WORK TO COMPLETE:
Using the passage about the borrowed car, answer the following questions.
(a) Which light is said to have been on for "A good while"?
(b) What did Jack get from the Supermac's across the road?
(c) For which destination had the car left Galway that morning?

DOCUMENT TEXT:
But I might turn back now.’

‘If you get goin.’

‘That’s right. Do you think will I?’

‘Get goin? I don’t know. I doubt it.’

”The oil light was on too.’

‘For long?’

‘A good while.’

‘And did you check it for oil in Galway?’

‘No….maybe I should have?’

At the garage, they had some ideas. None of them that good. Rain coming now. A bitter bite, white hot sky and clouds. The guy’s name was Jack. He took advantage of the Supermac’s across the road. Got a large chips. Came back. Sat there. We both thought. Eventually he said: ‘Them are nice warm chips.’

‘Was it not a bit ambitious leaving Galway this morning, for Wexford, in a car low on petrol? And oil?’

‘It’s not my car, see.’

‘Who owns it?’

‘I just borrowed it. Think will I get home?’

‘I’m not sure.’

‘I might get the bus back.’

‘And what about the car?’

‘I’ll have to sort it out I suppose. Do you know anyone with a truck?’

Now he was thinking. I had a myriad of numbers from previous breakdowns. Chanced one of them. He was working. Said he could be there in twenty minutes.

THE DATA:
r²SCAN predicts that In2Ni (Fm-3m) (biaxially strained by +2% in the (001) plane) has a density of 7.972 g/cm³, a mean distance to the nearest neighbour of 2.692 Å, a shortest distance from Ni to its first shell of neighbours of 2.692 Å, a longest distance from Ni to its first shell of neighbours of 2.692 Å and a strain normal to the (001) plane of -1.450 %.
PBEsol gives ordered GaP0.8As0.2 (R3m) a formation energy of -0.4 eV per atom.
PET-MAD-S 1.6 (machine-learned potential) predicts that Zn3AuSc4 (P4/mmm) has an elastic constant C44 of 54.78 GPa, a Poisson's ratio (Hill average) of 0.288, a longitudinal speed of sound in a polycrystal of 4.636 km/s, a transverse speed of sound in a polycrystal of 2.529 km/s and an elastic Debye temperature of 316.1 K.
GW (G0W0 from r²SCAN) predicts that HfAgLi2NaS4 (P-42m) has a calculated band gap of 4.3 eV.
r²SCAN gives CdCu2SiSTe2Se (Cm) (shear strain of +1.2% between the [100] and [010] directions) a lowest optical phonon at the zone centre (negative if imaginary) of 44.51 cm⁻¹.
LDA gives LaCu3Al2 (P6/mmm) a formation energy of -0.3 eV per atom.
PBEsol+U predicts that AlCrF6 (R-3) has a mean electron effective mass of 5.07 electron masses.
v2-sregTM gives Si4C3Ge (Pmm2) (at 12 GPa) a density of states within about 0.2 eV of the Fermi level of 0.096 states/eV per atom.
HSE06+D3 gives Ca3At4I2 (P-1) a density of 5.086 g/cm³, a mean distance to the nearest neighbour of 3.184 Å, a lattice constant a of 7.907 Å, a lattice constant b of 7.906 Å, a lattice constant c of 8.611 Å and a mean distance from At to its 3 nearest neighbours of 3.232 Å.
r²SCAN predicts that TiZr2HfO8 (Pm) (biaxially strained by +1% in the (001) plane) has a volume of 20 Å³ per atom.
PBEsol predicts that SrAl4O7 (C2/c) (+1% biaxial strain in the (001) plane) has an energy relative to the unstrained cell of 1.565 meV/atom and a mean in-plane stress, positive in tension of 1.889 GPa.
PET-OMat-S (machine-learned potential) gives Ga2HgSeTe3 (P1) a formation energy of -0.3 eV per atom.
r²SCAN predicts that ordered MgIn0.75Ga0.25 (P4/mmm) has a volume of 22 Å³ per atom.
HISS+SOC predicts that Sn3Cu4Au (Pmm2) has a volume of 18 Å³ per atom.
vdW-DF3-opt2 gives ZnV3 (Pm-3n) a lowest optical phonon at the zone centre (negative if imaginary) of 110.7 cm⁻¹.
HSE03 predicts that AuNa4RbP2 (R-3m) has a calculated smallest direct gap of 1.220 eV, a hole mass (harmonic mean over directions) of 0.580 m_e, a shear modulus (Hill average) of 11.48 GPa, a Young's modulus (Hill average) of 29.16 GPa, an elastic constant C11 of 53.12 GPa and an elastic constant C12 of 21.81 GPa.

RESPONSE:
(a) The oil light.
(b) A large chips.
(c) Wexford.